The operation of hedging in energy and utility markets is not the same as it is in a number of other areas. That hedging, those purchases and that trading must take account of factors such as securing the right amount of energy for the customer—not too much and not too little—at the time when the customer needs it, at the time of gate closure. If the outcome of that hedging turns out to be wrong, the regulator will fine those who are undertaking the process. On such occasions, hedgers will weigh the cost of the cash-out fine against the cost of getting the balance wrong. So a range of other factors are involved in that hedging, over and above the simple question of buying long and hoping that some money can be made out of it.
One of the strategies of the larger energy companies will, in fact, be to buy long—rather more than they can conceivably hope to provide for their customers—and shape the amount as gate closure approaches.

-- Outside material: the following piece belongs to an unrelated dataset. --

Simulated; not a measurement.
{"material": "WNi₄ on diamond(111)", "family": "contacts to diamond", "design": {"semiconductor": "diamond", "face": "(111)", "contact": "WNi4", "termination": null}, "name": "WNi₄ on diamond(111)", "semiconductor": "diamond", "semiconductor_face": "(111)", "contact": "WNi4", "contact_structure": "relaxed from COD 1523560", "contact_space_group": "I4/m", "spin": "none, so any magnetic order is left out", "terminating_element": null, "segregated_element": null, "method": "Periodic cells of alternating semiconductor and contact, each with two interfaces and its own orientation of the contact, which takes the strain. The learned potential PET-MAD chose each cell's endings and arrangement. Our DFT code then relaxed all but the semiconductor's middle in r²SCAN (PAW, 480 eV). A barrier joins r²SCAN's Fermi level to the bulk's HSE06 band edges through the electrostatic potential in that middle, with spin–orbit coupling in the valence edge. It and the interface energy are means of the cell's two interfaces. The interface energy is against the bulk semiconductor and the strained contact, whose strain energy is the learned potential's, at the chemical potentials given, which are in the middle of any range that is left free, and against the pure element for any added atoms. That with no reservoir has each cell at the potentials that favour it least, of those that the two crystals allow. A relaxation has settled once its forces are under 0.12 eV/Å and the next step promises under 0.03 eV, or once they are under 0.35 eV/Å and two steps have gained under 0.03 eV.", "check_against_measurements": {"summary": "This method failed its comparison with measurements on such contacts. Against published hole barriers of 38 contacts on bare or terminated diamond, it was 0.62 eV off (root mean square), and 0.31 eV too high on average. The difference between two contacts or terminations was 0.66 eV off, which ties with the 0.67 eV of predicting none. Compounds and interface energies are unchecked. That comparison came before terminated faces were made to keep their order, and a rerun of most of those cases was no better. The calculated gap is 5.30 eV, against a measured 5.47 (as quoted by Baumann and Nemanich, Journal of Applied Physics 83, 2072, 1998). So these values are this method's, and aren't known to be a real contact's.", "properties": {}}, "notes": ["every interface is clean and at 0 K; the search lets the outer 3 to 4 Å of each crystal mix, which for a reactive metal can take up most or all of the contact, as that may be only 11 Å thick", "the search is short and can miss the lowest arrangement, and the barriers have no image lowering or band bending", "the k-mesh is shifted to leave out the zone's centre, so states at a band's very edge aren't sampled; a negative barrier means that the Fermi level lies in the band, and its size is rough", "VASP supplied the band edges' small steps from the k-mesh to the true extrema, and the spin–orbit shift"], "electron_barrier_eV": 4.45, "hole_barrier_eV": 0.85, "hse06_band_gap_eV": 5.3, "interface_energy_J_per_m2": 3.31, "interface_energy_with_no_reservoir_J_per_m2": 3.31, "values_are": "means over the cells", "cells_without_a_result": 0, "barrier_standard_error_eV": 0.1, "barrier_standard_error_is": "from the 0.14 eV by which such a contact's cells usually scatter", "chemical_potentials_against_the_elements_eV": {"C": 0.0, "W": -0.15, "Ni": -0.04}, "cells": [{"contact_face": "(121)", "contact_strains_percent": [0.5, -0.9], "area_angstrom2": 27.4, "formula": "C110Ni28W7", "electron_barrier_eV": 4.43, "hole_barrier_eV": 0.87, "interface_energy_J_per_m2": 3.3, "k_mesh": [6, 4, 1], "largest_force_eV_per_angstrom": 0.346, "relaxation_settled": true, "thickest_mixed_layer_angstrom": 0.0, "contact_atoms": 35, "contact_atoms_over_3.6_angstrom_from_the_semiconductors": 25, "structure_from_the_learned_potential": {"lattice_angstrom": [[0.0, 4.361, 0.0], [-6.294, -2.18, 0.0], [2.613, 1.576, 37.473]], "species": ["Ni", "Ni", "Ni", "W", "Ni", "W", "Ni", "Ni", "Ni", "Ni", "C", "C", "C", "C", "C", "C", "C", "C", "C", "C", "C", "C", "C", "C", "C", "C", "C", "C", "C", "C", "C", "C", "C", "C", "C", "C", "C", "C", "C", "C", "C", "C", "C", "C", "C", "C", "C", "C", "C", "C", "C", "C", "C", "C", "C", "C", "C", "C", "C", "C", "C", "C", "C", "C", "C", "C", "C", "C", "C", "C", "C", "C", "C", "C", "C", "C", "C", "C", "C", "C", "C", "C", "C", "C", "C", "C", "C", "C", "C", "C", "C", "C", "C", "C", "C", "C", "C", "C", "C", "C", "C", "C", "C", "C", "C", "C", "C", "C", "C", "C", "C", "C", "C", "C", "C", "C", "C", "C", "C", "C", "Ni", "Ni", "Ni", "Ni", "W", "Ni", "W", "Ni", "Ni", "Ni", "Ni", "Ni", "W", "Ni", "Ni", "Ni", "Ni", "W", "Ni", "Ni", "Ni", "Ni", "W", "Ni", "Ni"], "cartesian_positions_angstrom": [[-0.012, 1.404, -14.628], [-5.058, 1.453, -14.639], [-3.761, -0.788, -14.631], [-2.515, 1.401, -14.572], [-1.265, 3.586, -14.585], [-5.029, 0.004, -12.655], [-2.508, -0.096, -12.505], [-1.221, 2.196, -12.506], [-3.825, 2.181, -12.496], [-0.014, -0.003,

If the markets are volatile, they will adopt strategies which get that right. The ability of the regulator to undertake those changes is compatible with the process leading up to gate closure, notwithstanding what has been suggested this afternoon.
Finally, I smiled a little at the haste with which the Secretary of State, in particular, talked of reducing energy prices, given that, as I said earlier, the recent capacity auctions have potentially raised prices by £11 per customer. I may have inadvertently said 11p in an intervention. The sum is in fact £11 per customer—I thank Tim Probert for that proper figure—and that gives the lie to the idea that this is all about price reduction. It is about disguising price increases in the context of regulation which should be in place to ensure that these things work properly in the future.